> **Try it**
Drawing on the forum thread about a small C program for integrals, explain in one to three sentences why, according to its author, the definition of the Riemann integral does not say that the mid-point must be chosen for y(i).

So again, we could be of more help if we understood what the real
problem is. E.g. are you trying to gun a calculus course, or build
a new storage device?
Lynn
|
1008.5 | small C program to do integral | STAR::ABBASI | | Thu Dec 26 1991 12:17 | 87 |
| i wanted to implement Riemman-integral definition by a program,
to calculate the integral (in Riemman sense) we divide the interval [a,b]
into any partition, and take the limit as the size of the largest partition
goes to zero of this sum
sum_ {i=1..n} { f(y(i)) * (x(i)-x(i-1))
for ANY y(i) in [x(i-1),x(i)]
assuming we divide the interval into equal sized parts, then all what
we have to do is just pick the value of the function at any *arbitrary*
point within each part of the divided intervals.
the definition of Riemman integral do not say how to select the point y(i),
it could be mid point in interval [x(i-1),x(i)] or could be near the edge
of the part.
but for numerical calculations, i find that i get the correct answer *faster*
if i choose y(i) to be mid-point of the interval.
if i choose it near the edge, i have to divide the interval [a,b] into many
more parts to zoom into the same answer given by choosing y(i) mid-point and
with less number of parts.
so it seems that one must select the mid point for fastest method ..
i just looked at this today. and tried it on sin(x), cos(x) only..
offcourse the definition of Riemman-integral did not say that because
as the limit of the part-size goes to zero, it does not really matter
where we pick y(i) at, but it matters for numerical integration.
any way this is the sample program:
----------------------------------------------------------------------------
/* do integration based on Riemman-definition of integration */
/* to change the function, edit, and replace cos() below by any other */
#include <stdio.h>
#include <math.h>
main()
{
double point;
double upper_limit,lower_limit;
double dx;
double so_far_in_main_interval;
double number_of_parts,total_fy,FY;
double dx_multiple;
int i;
printf("enter number of partitions to divide the interval to>");
scanf("%f",&number_of_parts);
printf("lower limit of interval ?>");
scanf("%f",&lower_limit);
printf("upper limit of integral ?>");
scanf("%f",&upper_limit);
/* here input .5 for fastest results */
printf("dx multiple [example .5 for mid point, .25 for 1/4 from left edge] ?>");
scanf("%f",&dx_multiple);
dx = (upper_limit-lower_limit)/(number_of_parts) ;
total_fy= 0.0;
so_far_in_main_interval = 0.0;
for(i=1; i<= (int)number_of_parts; i++)

> **Record excerpts**
As 4.015 6.032 9.81
As 12 6.036 9.814
As 4.008 9.944 9.831
As 12.001 9.94 9.824
As 0.021 10.008 9.823
As 8.012 10.011 9.829
As 0.024 13.96 9.807
As 4.015 14.019 9.81
As 8 13.956 9.802
As 12 14.023 9.814
Ga 0.099 3.996 11.247
Ga 4.038 4.008 11.189
Ga 12.039 4.001 11.179
Ga 0.057 7.968 11.211
Ga 8.036 7.958 11.199
Ga 0.112 11.997 11.229
Ga 4.038 11.996 11.189
Ga 8.09 12.006 11.239
Ga 12.039 11.985 11.178
Ga 0.048 15.967 11.229
Ga 8.051 15.959 11.221
Ga 8.104 4.004 11.258
Ga 4.091 7.972 11.282
Ga 12.091 7.984 11.29
Ga 4.092 15.96 11.283
Ga 12.09 15.967 11.292
As 2.076 4.027 12.649
As 6.055 3.992 12.594
As 14.039 4.013 12.598
As 10.03 7.934 12.634
As 2.077 12.012 12.648
As 6.053 11.98 12.592
As 10.076 12.031 12.627
As 14.058 12.016 12.574
As 10.096 4.028 12.653
As 2.059 7.955 12.656
As 6.084 7.983 12.681
As 14.087 7.956 12.69
As 2.059 15.941 12.659
As 10.052 15.936 12.665
As 6.086 15.97 12.685
As 14.069 15.952 12.713
Ga 9.921 9.995 13.924
Ga 2.095 2.011 13.999
Ga 6.066 2.029 14.048
Ga 10.031 2.01 14.001
Ga 14.048 2.044 14.032
Ga 6.068 5.953 14.044
Ga 2.111 9.998 14.001
Ga 6.048 10.015 14.047
Ga 14.149 10.035 13.972
Ga 6.068 13.938 14.046
Ga 14.057 5.94 14.111
Ga 2.006 5.975 14.137
Ga 10.129 5.973 14.149
Ga 14.054 13.921 14.115
Ga 2.007 13.958 14.138
Ga 10.132 13.955 14.154
As 0.117 2.047 15.379
As 4.067 2.045 15.445
As 12.007 2.028 15.383
As 8.063 2.054 15.45
As 0.15 10.034 15.391
As 4.068 10.033 15.45
Sb 11.998 10.019 15.407
As 4.068 5.936 15.458
As 8.066 5.924 15.466
As 8.029 10.041 15.452
As 4.069 13.923 15.461
As 8.067 13.914 15.468
As 12.132 5.932 15.634
As 0.011 5.957 15.619
As 0.011 13.94 15.619
As 12.132 13.962 15.643
Ga 4.055 0.001 16.754
Ga 8.079 0.002 16.754
Ga 15.806 0.123 16.833
Ga 4.065 7.987 16.755
Ga 8.087 7.984 16.752
Ga 15.814 8.109 16.843
Ga 12.297 0.13 16.851
Ga 12.214 3.851 16.991
Ga 15.889 3.871 16.994
Ga 4.116 3.988 16.964
Ga 8.016 3.986 16.982
Ga 12.33 8.002 16.963
Ga 15.898 11.861 17.004
Ga 4.126 11.977 16.969
Ga 8.022 11.978 16.984
Ga 12.224 11.946 17.119
As 1.965 0.014 18.101
As 6.066 0.004 18.091
As 10.158 0.009 18.121
As 1.977 8 18.1
As 6.075 7.987 18.094
As 10.153 7.973 18.145
As 2.079 3.981 18.406
As 10.05 3.978 18.425
As 2.09 11.968 18.408
As 14.059 0.708 18.453
As 14.052 3.232 18.512
As 6.059 3.985 18.514
As 14.11 8.688 18.514
As 6.069 11.973 18.523
As 10.037 11.984 18.464
As 14.099 11.228 18.57
Ga 2.677 1.855 19.479
Ga 9.439 1.854 19.488
Ga 2.66 6.128 19.452
Ga 9.439 6.111 19.493
Ga 2.683 9.841 19.482
Ga 9.45 9.831 19.51
Ga 2.66 14.118 19.452
Ga 9.443 14.133 19.494
Ga 6.057 6.195 19.742
Ga 6.06 14.19 19.744
Ga 6.057 1.782 19.754
Ga 6.064 9.763 19.759
As 4.119 1.242 21.271
As 7.989 1.262 21.282
As 4.11 6.717 21.251
As 7.982 6.71 21.283
As 4.123 9.224 21.274
As 7.991 9.218 21.291
As 4.11 14.71 21.25
As 7.986 14.731 21.28

A slab (As87Ga76H24Sb), relaxed in r2SCAN+rVV10 with the first 56 atoms held:
188
Lattice="15.9741 0 0 0 15.9741 0 0 0 27.5" pbc="T T F"
H 0.833 0 6
H 3.16 0 6
H 7.154 0 6
H 8.82 0 6
H 11.147 0 6
H 15.141 0 6
H 3.16 3.994 6
H 4.827 3.994 6
H 7.154 3.994 6
H 11.147 3.994 6
H 12.814 3.994 6
H 15.141 3.994 6
H 0.833 7.987 6
H 3.16 7.987 6
H 7.154 7.987 6
H 8.82 7.987 6
H 11.147 7.987 6
H 15.141 7.987 6
H 3.16 11.981 6
H 4.827 11.981 6
H 7.154 11.981 6
H 11.147 11.981 6
H 12.814 11.981 6
H 15.141 11.981 6
As 1.997 0 6.994
As 5.99 0 6.994
As 9.984 0 6.994
As 13.977 0 6.994
As 1.997 3.994 6.994
As 5.99 3.994 6.994
As 9.984 3.994 6.994
As 13.977 3.994 6.994
As 1.997 7.987 6.994
As 5.99 7.987 6.994
As 9.984 7.987 6.994
As 13.977 7.987 6.994
As 1.997 11.981 6.994
As 5.99 11.981 6.994
As 9.984 11.981 6.994
As 13.977 11.981 6.994
Ga 1.997 1.997 8.406
Ga 5.99 1.997 8.406
Ga 9.984 1.997 8.406
Ga 13.977 1.997 8.406
Ga 1.997 5.99 8.406
Ga 5.99 5.99 8.406
Ga 9.984 5.99 8.406
Ga 13.977 5.99 8.406
Ga 1.997 9.984 8.406
Ga 5.99 9.984 8.406
Ga 9.984 9.984 8.406
Ga 13.977 9.984 8.406
Ga 1.997 13.977 8.406
Ga 5.99 13.977 8.406
Ga 9.984 13.977 8.406
Ga 13.977 13.977 8.406
As 0.02 2.02 9.826
As 4.008 1.956 9.833
As 8.013 2.023 9.834
As 12.001 1.953 9.826
As 8.013 5.944 9.8
As 0.019 5.965 9.816
As 4.005 6.016 9.799
As 12.001 6.038 9.816
As 12.002 9.938 9.827
As 0.019 10.006 9.826
As 3.997 9.959 9.819
As 8.022 10.026 9.821
As 8.004 13.948 9.813
As 0.02 13.952 9.815
As 4.016 14.02 9.813
As 12 14.023 9.815
Ga 0.099 3.998 11.246
Ga 4.035 4.003 11.199
Ga 12.04 4.001 11.179
Ga 0.03 7.98 11.231
Ga 3.994 7.973 11.231
Ga 8.144 7.971 11.159
Ga 0.099 11.985 11.246
Ga 4.035 12.001 11.199
Ga 12.04 11.987 11.179
Ga 0.049 15.966 11.229
Ga 8.049 15.958 11.223
Ga 8.104 4.002 11.266
Ga 12.108 7.982 11.296
Ga 8.104 11.999 11.265
Ga 4.093 15.96 11.288
Ga 12.09 15.968 11.293
As 6.054 3.957 12.606
As 14.04 4.011 12.598
As 6.054 12.017 12.605
As 14.04 11.999 12.599
As 2.073 4.022 12.654
As 10.096 4.022 12.654
As 2.024 7.955 12.668
Sb 6.087 7.985 12.72
As 10.082 7.954 12.665
As 14.071 7.968 12.72
As 2.073 12.016 12.654
As 10.096 12.016 12.654
As 2.06 15.941 12.664
As 10.05 15.941 12.664
As 6.085 15.971 12.691
As 14.071 15.955 12.711
Ga 2.099 2.009 14.01
Ga 10.033 2.008 14.01
Ga 14.051 2.043 14.037
Ga 2.096 10.004 14.007
Ga 10.034 10.003 14.006
Ga 14.051 10.034 14.039
Ga 6.065 2.01 14.064
Ga 6.065 5.835 14.144
Ga 14.052 5.935 14.111
Ga 2.003 5.966 14.145
Ga 10.128 5.966 14.143
Ga 6.064 10.136 14.145
Ga 14.053 13.927 14.109
Ga 2.006 13.962 14.147
Ga 6.066 13.96 14.064
Ga 10.126 13.961 14.147
As 0.119 2.045 15.388
As 12.011 2.029 15.389
As 0.119 10.035 15.389
As 12.01 10.02 15.39
As 4.065 2.044 15.464
As 8.066 2.054 15.462
As 4.044 5.911 15.506
As 8.089 5.901 15.505
As 4.045 10.058 15.491
As 8.086 10.068 15.489
As 4.063 13.925 15.479
As 8.07 13.915 15.478
As 0.006 5.952 15.623
As 12.125 5.957 15.624
As 0.006 13.942 15.622
As 12.126 13.947 15.623
Ga 4.052 0.001 16.775
Ga 8.081 0.001 16.763
Ga 15.81 0.121 16.843
Ga 4.057 7.988 16.768
Ga 8.076 7.988 16.756
Ga 15.81 8.108 16.84
Ga 12.298 0.117 16.854
Ga 12.297 8.104 16.85
Ga 12.218 3.865 16.994
Ga 15.89 3.869 17.003
Ga 4.1 3.97 17.009
Ga 8.036 3.97 17.016
Ga 12.218 11.857 16.994
Ga 15.889 11.861 17.003
Ga 4.099 11.992 17.008
Ga 8.036 11.992 17.016
As 1.963 0.014 18.124
As 6.07 0.002 18.104
As 10.165 0.014 18.122
As 1.965 8.001 18.117
As 6.07 7.988 18.099
As 10.163 8.001 18.114
As 2.065 3.972 18.445
As 10.073 3.972 18.448
As 2.064 11.978 18.445
As 10.074 11.978 18.447
As 14.057 0.704 18.456
As 14.052 3.229 18.514
As 6.066 3.977 18.533
As 14.057 8.691 18.452
As 14.051 11.217 18.514
As 6.066 11.976 18.533
Ga 2.672 1.849 19.511
Ga 9.463 1.849 19.512
Ga 2.659 6.13 19.469
Ga 9.475 6.13 19.469
Ga 2.676 9.842 19.496
Ga 9.458 9.842 19.497
Ga 2.653 14.123 19.484
Ga 9.48 14.123 19.484
Ga 6.068 6.194 19.746
Ga 6.068 1.775 19.772
Ga 6.068 9.766 19.762
Ga 6.068 14.185 19.755
As 4.131 1.238 21.291
As 8.005 1.238 21.293
As 4.122 6.719 21.257
As 8.013 6.719 21.259
As 4.13 9.225 21.28
As 8.006 9.225 21.281
As 4.123 14.707 21.269
As 8.012 14.706 21.271

A slab (As87Ga76H24Sb), relaxed in r2SCAN+rVV10 with the first 56 atoms held:
188
Lattice="15.9741 0 0 0 15.9741 0 0 0 27.5" pbc="T T F"
H 0.833 0 6
H 3.16 0 6
H 7.154 0 6
H 8.82 0 6
H 11.147 0 6
H 15.141 0 6
H 3.16 3.994 6
H 4.827 3.994 6
H 7.154 3.994 6
H 11.147 3.994 6
H 12.814 3.994 6
H 15.141 3.994 6
H 0.833 7.987 6
H 3.16 7.987 6
H 7.154 7.987 6
H 8.82 7.987 6
H 11.147 7.987 6
H 15.141 7.987 6
H 3.16 11.981 6
H 4.827 11.981 6
H 7.154 11.981 6
H 11.147 11.981 6
H 12.814 11.981 6
H 15.141 11.981 6
As 1.997 0 6.994
As 5.99 0 6.994
As 9.984 0 6.994
As 13.977 0 6.994
As 1.997 3.994 6.994
As 5.99 3.994 6.994
As 9.984 3.994 6.994
As 13.977 3.994 6.994
As 1.997 7.987 6.994
As 5.99 7.987 6.994
As 9.984 7.987 6.994
As 13.977 7.987 6.994
As 1.997 11.981 6.994
As 5.99 11.981 6.994
As 9.984 11.981 6.994
As 13.977 11.981 6.994
Ga 1.997 1.997 8.406
Ga 5.99 1.997 8.406
Ga 9.984 1.997 8.406
Ga 13.977 1.997 8.406
Ga 1.997 5.99 8.406
Ga 5.99 5.99 8.406
Ga 9.984 5.99 8.406
Ga 13.977 5.99 8.406
Ga 1.997 9.984 8.406
Ga 5.99 9.984 8.406
Ga 9.984 9.984 8.406
Ga 13.977 9.984 8.406
Ga 1.997 13.977 8.406
Ga 5.99 13.977 8.406
Ga 9.984 13.977 8.406
Ga 13.977 13.977 8.406
As 0.02 2.021 9.826
As 4.008 1.957 9.832
As 8.014 2.024 9.834
As 12.001 1.954 9.827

> **Answer**
As the limit of the part-size goes to zero, it does not really matter where y(i) is picked, so the definition leaves the choice open. The choice matters only for numerical integration.